From: Mikko Perttunen <mperttunen@nvidia.com>
To: Aaron Kling <webgeek1234@gmail.com>
Cc: Michael Turquette <mturquette@baylibre.com>,
Stephen Boyd <sboyd@kernel.org>, Rob Herring <robh@kernel.org>,
Krzysztof Kozlowski <krzk+dt@kernel.org>,
Conor Dooley <conor+dt@kernel.org>,
Thierry Reding <thierry.reding@gmail.com>,
Jonathan Hunter <jonathanh@nvidia.com>,
Joseph Lo <josephl@nvidia.com>,
Peter De Schrijver <pdeschrijver@nvidia.com>,
Prashant Gaikwad <pgaikwad@nvidia.com>,
linux-clk@vger.kernel.org, devicetree@vger.kernel.org,
linux-tegra@vger.kernel.org, linux-kernel@vger.kernel.org,
Thierry Reding <treding@nvidia.com>
Subject: Re: [PATCH 5/5] arm64: tegra: Limit max cpu frequency on P3450
Date: Thu, 04 Sep 2025 09:55:58 +0900 [thread overview]
Message-ID: <8194755.G0QQBjFxQf@senjougahara> (raw)
In-Reply-To: <CALHNRZ894WcNaAuLFoDLwJ8mXDRM8PzdqRFzcyYUMPy+0q0nMw@mail.gmail.com>
On Wednesday, September 3, 2025 5:01 PM Aaron Kling wrote:
> On Wed, Sep 3, 2025 at 2:29 AM Mikko Perttunen <mperttunen@nvidia.com> wrote:
> >
> > On Wednesday, September 3, 2025 3:28 PM Aaron Kling wrote:
> > > On Wed, Sep 3, 2025 at 12:50 AM Mikko Perttunen <mperttunen@nvidia.com> wrote:
> > > >
> > > > On Saturday, August 16, 2025 2:53 PM Aaron Kling via B4 Relay wrote:
> > > > > From: Aaron Kling <webgeek1234@gmail.com>
> > > > >
> > > > > P3450's cpu is only rated for 1.4 GHz while the CVB table it uses tries
> > > > > to scale to 1.5 GHz.

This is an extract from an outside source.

# Values estimated by a neural network for possibly hypothetical materials (not simulated directly)

At the ML-r2SCAN with HSE06 band edges level, a TaV$_2$ contact to AlGaAs$_2$ (110) (remark: this method failed a lab check) shows an E$_F$ − E$_v$ at the interface of 0.97 eV. At the ML-r2SCAN with HSE06 band edges level, a Ni$_3$Si contact to SiGe (001) (remark: this method failed a lab check) shows an E$_F$ − E$_v$ at the interface of 0.33 eV. At the ML-r2SCAN with HSE06 band edges level, a ScRh$_3$ contact to BP (001) (remark: this method failed a lab check) shows an E$_F$ − E$_v$ at the interface of 0.93 eV. At the ML-r2SCAN with HSE06 band edges level, YPd3 on AlGaN2(10-10) (remark: this method failed a lab check) shows an E$_F$ − E$_v$ at the interface of 2.18 eV. At the ML-r2SCAN with HSE06 band edges level, a NbCo$_2$Ga contact to c-BN (110) (remark: this method failed a lab check) shows an E$_F$ − E$_v$ at the interface of 2.94 eV. At the ML-r2SCAN with HSE06 band edges level, an YGe contact to CdTe (110) (remark: this method failed a lab check) shows an E$_F$ − E$_v$ at the interface of 1.28 eV. At the ML-r2SCAN with HSE06 band edges level, a Ti$_4$P$_3$ contact to Ga$_2$AsP (001) (remark: this method failed a lab check) shows an E$_F$ − E$_v$ at the interface of 0.79 eV. At the ML-r2SCAN with HSE06 band edges level, BaSi on InGaP2(001) (remark: this method failed a lab check) shows an E$_F$ − E$_v$ at the interface of 1.09 eV. At the ML-r2SCAN with HSE06 band edges level, a LaIr$_5$ contact to β-Ga$_2$O$_3$ (100) (remark: this method failed a lab check) shows an E$_F$ − E$_v$ at the interface of 3.90 eV. According to ML-r2SCAN with HSE06 band edges, a TiB contact to Ge (111) (remark: this method failed a lab check) has an E$_F$ − E$_v$ at the interface of 0.08 eV. At the ML-r2SCAN with HSE06 band edges level, ScGa2 on InAlP2(001) (remark: this method failed a lab check) shows an E$_F$ − E$_v$ at the interface of 1.40 eV. At the ML-r2SCAN with HSE06 band edges level, a MgAg contact to InGaP$_2$ (001) (remark: this method failed a lab check) shows an E$_F$ − E$_v$ at the interface of 0.99 eV. At the ML-r2SCAN with HSE06 band edges level, a ScNiGa$_2$ contact to AlGaSb$_2$ (110) (remark: this method failed a lab check) shows an E$_F$ − E$_v$ at the interface of 0.54 eV. According to ML-r2SCAN with HSE06 band edges, TaPd3 on AlAs(001) (remark: this method failed a lab check) has an E$_F$ − E$_v$ at the interface of 1.07 eV. At the ML-r2SCAN with HSE06 band edges level, a ZrB$_2$ contact to c-BN (110) (remark: this method failed a lab check) shows an E$_F$ − E$_v$ at the interface of 2.71 eV. At the ML-r2SCAN with HSE06 band edges level, a Ta$_2$Ni contact to InAlP$_2$ (001) (remark: this method failed a lab check) shows an E$_F$ − E$_v$ at the interface of 1.13 eV. At the ML-r2SCAN with HSE06 band edges level, a ZrPt$_3$ contact to GaN (000-1) (remark: this method failed a lab check) shows an E$_F$ − E$_v$ at the interface of 1.99 eV. At the ML-r2SCAN with HSE06 band edges level, an AuSb$_2$ contact to AlP (110) (remark: this method failed a lab check) shows an E$_F$ − E$_v$ at the interface of 1.37 eV. At the ML-r2SCAN with HSE06 band edges level, a HfSi contact to diamond (001) (remark: this method failed a lab check) shows an E$_F$ − E$_v$ at the interface of 1.31 eV. According to ML-r2SCAN with HSE06 band edges, a Ti$_2$N contact to GaN (0001) (remark: this method failed a lab check) has an E$_F$ − E$_v$ at the interface of 2.35 eV. According to ML-r2SCAN with HSE06 band edges, a Ca$_5$Si$_3$ contact to AlGaN$_2$ (000-1) (remark: this method failed a lab check) has an E$_F$ − E$_v$ at the interface of 1.88 eV. According to ML-r2SCAN with HSE06 band edges, Hf2Au on ZnO(10-10) (remark: this method failed a lab check) has an E$_F$ − E$_v$ at the interface of 2.82 eV. At the ML-r2SCAN with HSE06 band edges level, a Mo$_3$Ge contact to β-Ga$_2$O$_3$ (-201) (remark: this method failed a lab check) shows an E$_F$ − E$_v$ at the interface of 4.02 eV. According to ML-r2SCAN with HSE06 band edges, ScAs on α-Ga2O3(0001) (remark: this method failed a lab check) has an E$_F$ − E$_v$ at the interface of 4.31 eV.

Set an appropriate limit on the maximum scaling
> > > > > frequency.
> > > >
> > > > Looking at downstream, from what I can tell, the CPU's maximum frequency is indeed 1.55GHz under normal conditions. However, at temperatures over 90C, its voltage is limited to 1090mV. Reference:
> > > >
> > > > static struct dvfs_therm_limits
> > > > tegra210_core_therm_caps_ucm2[MAX_THERMAL_LIMITS] = {
> > > > {86, 1090},
> > > > {0, 0},
> > > > };
> > > > (rel-32 kernel-4.9/drivers/soc/tegra/tegra210-dvfs.c)
> > > >
> > > > Here the throttling is set at 86C, I suppose to give some margin.
> > > >
> > > > 1090mV perfectly matches the 1.479GHz operating point defined in the upstream kernel. So it seems to me that rather than setting a maximum frequency, we would need temperature dependent DVFS. Or, at least as a first step, we could have the driver just always limit the maximum frequency so it fits under the thermal cap voltage -- the temperature limit is rather high, after all.
> > > >
> > > > If you have other information, please do tell.
> > >
> > > I am basing on this line in the downstream porg dt repo:
> > >
> > > nvidia,dfll-max-freq-khz = <1479000>;
> > > (tegra-l4t-r32.7.6_good kernel-dts/tegra210-porg-p3448-common.dtsi)
> > >
> > > Which in the downstream dfll driver limits the max frequency it will use:
> > >
> > > max_freq = fcpu_data->cpu_max_freq_table[speedo_id];
> > > if (!of_property_read_u32(pdev->dev.of_node, "nvidia,dfll-max-freq-khz",
> > > &f))
> > > max_freq = min(max_freq, f * 1000UL);
> > > (tegra-l4t-r32.7.6_good drivers/clk/tegra/clk-tegra124-dfll-fcpu.c)
> > >
> > > If I read the commit history correctly, it does appear that this limit
> > > was set because the always-on use case was failing thermal tests. I
> > > couldn't say if it was intentional that this throttling was applied to
> > > all use cases or not, but that is what appears to have happened. Hence
> > > trying to replicate here in an effort to squash stability issues.
> >
> > I can't see any reference to failing thermal tests. Can to point to the commit?
>
> In the porg dt repo, commit hash d1326f08, which adds the
> nvidia,dfll-max-freq-khz property, the message body states: "Set
> CPU/GPU Fmax limit for 24x7 105C UCM." I read that to mean that the
> 24x7 always-on use case model was failing to stay under 105C unless
> the cpu and gpu frequencies were limited. Is that an incorrect
> reading? 105C is kind of a crazy number anyways, beyond the soctherm
> critical shutdown temperature.
What that's (trying) to say is that it sets the CPU's Fmax to the limit specified by the 24x7 105C UCM profile, which is the 1090mV i.e. 1.4GHz limit. The profile is called that because it's normally used for the 90C-105C temperature range.
>
> > I looked into why this was added for porg -- it does not seem to be related to reliability, but more so consistency of performance. I don't think that's a huge concern for upstream -- though in any case we should be capping the frequency in the DFLL driver for now since we don't support dynamic thermal capping.
>
> So the whole conversation winds around to: The change is valid, but
> the commit message needs better justification?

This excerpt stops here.